Recipe for a Comet
Friday,  June 27, 2008 11:57 AM

Materials:

  • Self-seal Baggies
  • Dry Ice
  • Ammonia
  • Water
  • Dirt
  • Light Corn Syrup or Vegetable Oil
  • Cooler for dry ice
  • Tablespoons and Measuring Cups
  • Safety Goggles
  • Wet Wipes
  • Oven Mitts
  • Plastic Floor Covering

Instructions:

  1. Using oven mitts put about 1/4 cup of dry ice in a re-sealable bag. (Dry ice is available from a dry ice or carbon dioxide sales company. Do not handle this with bare hands as it is extremely cold, approximately -76 degrees F.)
  2. Add about 1/4 cup ammonia-water mixture (1 capful of ordinary household ammonia in one cup of water). This mixture will bubble and a “tail” will form as the dry ice heats up.
  3. Then add about one tablespoon of light corn syrup, vegetable oil, or colored water and a spoonful of dirt. Seal bag and shake gently.
  4. Place the bag on the plastic floor covering. Do not hold the bag after it has been shaken. The gases will expand until the bag pops - the bag will not burst unless you have shaken it too hard.
  5. The comet turns directly from a solid to a gas, which is what comets do in space when they are heated by the sun. This is called sublimation. The “tail” is gaseous carbon dioxide escaping through small holes in the frozen water. After a while, the comet will become a crater-filled ice ball as the volatile carbon dioxide sublimates.

Science:

Why does the bag pop?

A build up of carbon dioxide gas is caused as the dry ice mixture sublimates from solid to gas. (Sublimation is the process of turning a solid into a vapor or gas upon heating, which is what the dry ice is actually doing.) The water represents the water present in a comet.
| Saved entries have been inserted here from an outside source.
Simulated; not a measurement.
{"formula": "BaCuAg", "space_group": "I-4m2", "property": "orbital make-up of the electronic states", "method": {"name": "r²SCAN, with Löwdin's projections of the states", "program": "our DFT code", "known_error": "In our tests on 61 crystals, our DFT code and VASP agreed within 0.05 eV on a centre and 1 point on a share nine times in ten, but another choice of orbitals often changes a share by 10 to 60% of itself, and typically moves a centre by 0.1 eV, or by 0.3 for an early metal's d and 0.7 for a metal's p."}, "notes": ["Our DFT code projects the states on free atoms' orbitals, made orthogonal by Löwdin's method, and our own script averages over energy, so counts and shares are approximate.", "A shell's centre is the mean energy of the middle 80% of its filled states, over all its element's atoms, and its marks are the means around their 10% and 90% points. Its count includes its share of the bonds, so a formally empty shell has one too.", "Energies are from the Fermi level, and states are counted down to −12 eV, or −17 for Ba 5p. A shell may have gaps between its marks, so its centre is a mean and needn't be a level. Weight in a distant band can pull a mark far out, and the centre too.", "Densities of states are of both spins, and are converged to about 5%, except beside narrow peaks and in dips. Those at the Fermi level are averaged over about 0.1 eV, so beside a steep edge they take in its tail.", "The empty d shell of Ba is projected on for the shares, and not for the counts.", "The d shell of Ba is wide enough to take in part of the neighbours' states, so its weight at the Fermi level can be too high.", "These states are calculated without spin–orbit coupling, which would split Ba 5p."], "caution": "Some of these results are doubtful; see the notes after them.", "structure": {"cell": {"a": 4.52, "c": 16.046}, "sites": [["Ba", "2a", 0, 0, 0], ["Ba", "2c", 0, 0.5, 0.25], ["Cu", "4e", 0, 0, 0.4242], ["Ag", "4f", 0, 0.5, 0.6622]], "relaxed_in": "r²SCAN", "starting_structure": "a calculated one from the Alexandria database"}, "values": {"filled_shells": {"Ba 5p": {"electrons_per_atom": 6.0, "centre_eV": -14.09, "lower_mark_eV": -14.3, "upper_mark_eV": -13.9}, "Cu 3d": {"electrons_per_atom": 9.9, "centre_eV": -2.7, "lower_mark_eV": -3.3, "upper_mark_eV": -2.2}, "Ag 4d": {"electrons_per_atom": 9.9, "centre_eV": -5.12, "lower_mark_eV": -5.6, "upper_mark_eV": -4.4}}, "states_at_the_fermi_level_per_eV_per_atom": 0.48, "mean_states_per_eV_per_atom_in_ranges_from_the_fermi_level": {"−1.5 to 0 eV": 0.3, "−0.3 to 0 eV": 0.32, "0 to 0.3 eV": 0.52, "0 to 1.5 eV": 0.84}, "shares_at_the_fermi_level_percent": {"Ba 5d": 51, "Cu 3d": 4, "Ag 4d": 2, "the rest": 43}, "states_at_the_fermi_level_per_eV_per_atom_of_its_element": {"Ba 5d": 0.73, "Cu 3d": 0.064, "Ag 4d": 0.029}}, "ground_state": {"method": "r²SCAN", "program": "our DFT code", "energy_above_hull_meV_per_atom": 54, "magnetic_order": "none"}, "notes_on_the_results": {"notes": ["Within 1.5 eV of the Fermi level the density of states, per eV and atom and averaged over about 0.1 eV, is highest (1.38) at +1.35 eV. Within 1.5 eV of the Fermi level it is lowest (0.15) at −1.20 eV.", "The rest of the states lies in shells that aren't named, such as most elements' outer s, or in no orbital, as between the atoms. At the Fermi level it is so large that the named shells are a poor description. Most metals' empty p shells aren't projected on, so their neighbours' counts and shares take in part of that weight."]}, "run_times": {"this_property": ["Our DFT code, r²SCAN single point with density of states, 2 runs (6 atoms, 8×8×8 k-mesh, 15×15×15 k-mesh for the density of states): 46 to 48 s each on 16 vCPUs (Intel Xeon).", "Of these, the runs added for the analysis of the shells (methods run: r²SCAN) used 13 vCPU-minutes.", "Of these, the runs added for the analysis of the Fermi level (methods run: r²SCAN) used 12 vCPU-minutes.", "A calculation may also rest on runs that weren't added for it."]}}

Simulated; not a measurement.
{"formula": "Ca3CuAl3Si2", "space_group": "P-62m", "property": "optical response and colour of a metal", "method": {"name": "r²SCAN", "program": "dft", "known_error": "In our tests on 21 metals, its reflectance near 633 nm missed the measured one by 4 percentage points in the median, but by 19 to 28 in copper, TiN and AuAl₂, and in an earlier test by 38 in VN."}, "notes": ["The spectrum is that of independent particles, without local fields or spin–orbit coupling. The free electrons' damping isn't calculated, but taken as 0.1 eV. The transitions between bands are smeared by 0.1 eV, and their lifetimes, which would smooth peaks and dips, are left out.", "A reflectance is a flat surface's at normal incidence, and the colour is that of its mirror reflection in daylight. They and ε are means over polarisations. The film is free-standing and has that mean ε, and the sunlight is AM1.5G. The sphere is far smaller than the wavelength, and a value for a range is a mean over photon energy.", "The lowest plasmon is taken as the first energy at which ε₁ rises through zero with an ε₂ under 2, or under 5 if that zero is sharp. The strongest peak of energy loss can lie far higher. Over 8 eV ε₁ often grazes zero, so the plasmon can be many eV wide, and another zero could have counted. Its energy hasn't been tested against measurement."], "structure": {"cell": {"a": 6.894, "c": 4.342}, "sites": [["Ca", "3f", 0.4201, 0, 0], ["Cu", "1a", 0, 0, 0], ["Al", "3g", 0.7632, 0, 0.5], ["Si", "2d", "1/3", "2/3", 0.5]], "relaxed_in": "r²SCAN", "starting_structure": "a calculated one from the Alexandria database"}, "values": {"unscreened_plasma_energy_of_free_electrons_eV": 2.44, "least_unscreened_plasma_energy_over_polarisations_eV": 2.26, "polarisation_of_plasmon_and_onset": "across c", "lowest_plasmon_eV": 13.84, "interband_onset_eV": null, "reflectance_percent": {"450 nm": 54, "550 nm": 60, "633 nm": 60, "650 nm": 60}, "permittivity_at_633_nm": {"ε1": -0.25, "ε2": 30}, "interband_ε2": {"0.5 eV": 11, "0.75 eV": 13, "1 eV": 33, "1.25 eV": 38, "1.5 eV": 28, "2 eV": 27, "3 eV": 16, "5 eV": 6.3}, "plasmonic_quality_−ε1/ε2_at_633_nm": 0.01, "colour_CIELAB": {"L*": 81, "a*": -1, "b*": 4, "C*": 4}, "sunlight_absorbed_by_an_opaque_piece_percent": 44, "daylight_through_a_10_nm_film_percent": 18, "width_of_hyperbolic_range_eV": 0.0, "absorption_of_a_small_sphere_in_water_um2_per_um3": {"400 to 700 nm": 14, "700 to 1350 nm": 3.6}, "mean_interband_ε2_from_800_to_2500_nm": 26}, "ground_state": {"method": "r²SCAN", "program": "dft", "energy_above_hull_meV_per_atom": 15, "magnetic_order": "none"}, "notes_on_the_results": {"notes": ["The free electrons' plasma energy is 2.44 eV (2.5 across c and 2.3 along c). The plasmon is given for light polarised across c, where the crystal conducts best. That polarisation's ε₁ first rises through zero at 0.40 eV, but with an ε₂ of 24 that is too damped to count as a plasmon. The lowest zero that is sharp, or has little loss, is the plasmon at 13.84 eV.", "Up to 8 eV, the mean ε₂ of the transitions between bands has local peaks of 41 at 1.2 eV and 33 at 1.9 eV. For light polarised across c, the ε₂ of the transitions between bands is already over 1 at 0.3 eV, the lowest energy that is looked at, so no onset is given. A clear window, in which it stays under 1 just above the plasmon, is looked for only where the plasmon lies under 5 eV.", "At 633 nm, by axis, ε is 0.65 + 30i across c and −2.1 + 29i along c.", "The absorption of a small sphere of it in water has no strong, clear peak between 0.5 and 5 eV, but rises to 89 μm² per μm³ by 5 eV. The sphere's plasmon needs ε₁ near −3.5 and a small ε₂.", "From 3.00 eV to 4.49 eV, ε₁ is negative for one polarisation and positive for another, and that is the widest of several such stretches. But to count as hyperbolic it has to be larger in size than ε₂ in both, and no such range is 0.05 eV wide. Within that stretch it comes nearest at 3.64 eV, where ε is −9.5 + 11i across c and 3.4 + 8.0i along c."]}, "run_times": {"this_property": ["r²SCAN single point with independent-particle optics (9 atoms, 490 k-points, 101 bands, k·p interpolation between the k-points): 68 s on 4 vCPUs (AMD EPYC)."]}}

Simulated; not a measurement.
{"formula": "RhPt6Zn", "space_group": "P4/mmm", "property": "optical response and colour of a metal", "method": {"name": "r²SCAN", "program": "dft", "known_error": "In our tests on 21 metals, its reflectance near 633 nm missed the measured one by 4 percentage points in the median, but by 19 to 28 in copper, TiN and AuAl₂, and in an earlier test by 38 in VN."}, "notes": ["The spectrum is that of independent particles, without local fields or spin–orbit coupling. The free electrons' damping isn't calculated, but taken as 0.1 eV. The transitions between bands are smeared by 0.1 eV, and their lifetimes, which would smooth peaks and dips, are left out.", "A reflectance is a flat surface's at normal incidence, and the colour is that of its mirror reflection in daylight. They and ε are means over polarisations. The film is free-standing and has that mean ε, and the sunlight is AM1.5G. The sphere is far smaller than the wavelength, and a value for a range is a mean over photon energy.", "These are the figures of the magnetic order that is given, and can change much with that order. The plasma energy and colour can be far off if the moments are false.", "The lowest plasmon is taken as the first energy at which ε₁ rises through zero with an ε₂ under 2, or under 5 if that zero is sharp.", "The remaining notes are on the crystal's structure and ground state.", "The magnetic orders were compared without spin–orbit coupling, which is strong on Rh, and can change which is lowest.", "r²SCAN can give a metal moments that are too large, or that the real one lacks, and can choose the wrong order."], "values": {"unscreened_plasma_energy_of_free_electrons_eV": 5.86, "least_unscreened_plasma_energy_over_polarisations_eV": 5.78, "polarisation_of_plasmon_and_onset": "none, as they are those of the mean ε", "lowest_plasmon_eV": null, "interband_onset_eV": null, "reflectance_percent": {"450 nm": 65, "550 nm": 72, "633 nm": 74, "650 nm": 75}, "permittivity_at_633_nm": {"ε1": -20, "ε2": 26}, "interband_ε2": {"0.5 eV": 110, "0.75 eV": 73, "1 eV": 58, "1.25 eV": 47, "1.5 eV": 41, "2 eV": 24, "3 eV": 13, "5 eV": 5.3}, "plasmonic_quality_−ε1/ε2_at_633_nm": 0.8, "colour_CIELAB": {"L*": 88, "a*": 0, "b*": 5, "C*": 5}, "sunlight_absorbed_by_an_opaque_piece_percent": 26, "daylight_through_a_10_nm_film_percent": 18, "width_of_hyperbolic_range_eV": 0.0, "absorption_of_a_small_sphere_in_water_um2_per_um3": {"400 to 700 nm": 12, "700 to 1350 nm": 2.6}, "mean_interband_ε2_from_800_to_2500_nm": 62}, "structure": {"cell": {"a": 5.525, "c": 3.904}, "sites": [["Rh", "1a", 0, 0, 0], ["Pt", "2f", 0, 0.5, 0], ["Pt", "4k", 0.2505, 0.2505, 0.5], ["Zn", "1c", 0.5, 0.5, 0]], "relaxed_in": "r²SCAN", "starting_structure": "a calculated one from the Alexandria database"}, "ground_state": {"method": "r²SCAN", "program": "dft", "energy_above_hull_meV_per_atom": 21, "magnetic_order": "ferromagnetic"}, "notes_on_the_results": {"notes": ["The free electrons' plasma energy is 5.86 eV (5.9 across c and 5.8 along c). The mean ε₁ first rises through zero at 6.09 eV, but with an ε₂ of 4.0 that is too damped to count as a plasmon. With such a loss a zero counts only if its width is under a fifth of its energy, and this one's width is 2.87 eV. The mean ε has no plasmon up to 24 eV.", "The mean ε₂ of the transitions between bands is already over 1 at 0.3 eV, the lowest energy that is looked at, so no onset is given.", "The absorption of a small sphere of it in water has no strong, clear peak between 0.5 and 5 eV, but rises to 98 μm² per μm³ by 5 eV. The sphere's plasmon needs ε₁ near −3.5 and a small ε₂.", "From 7.10 eV to 7.51 eV, ε₁ is negative for one polarisation and positive for another. But to count as hyperbolic it has to be larger in size than ε₂ in both, and no such range is 0.05 eV wide. Within that stretch it comes nearest at 7.40 eV, where ε is −0.16 + 4.7i across c and 0.37 + 4.8i along c."]}, "run_times": {"this_property": ["r²SCAN single point with independent-particle optics (8 atoms, 784 k-points, 392-point k-mesh for the optics, 144 bands, k·p interpolation between the k-points, spin-polarised): 2.9 min on 4 vCPUs (Intel Xeon)."]}}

The ammonia represents methane and other simple liquids and gases found in comets. The corn syrup, vegetable oil, or colored water represents the compounds that contain hydrogen and carbon that are found in comets. The dirt and sand represent the carbon, dirt, and dust that are found in comets. Comets are different from one another which is why some split up and others hold together.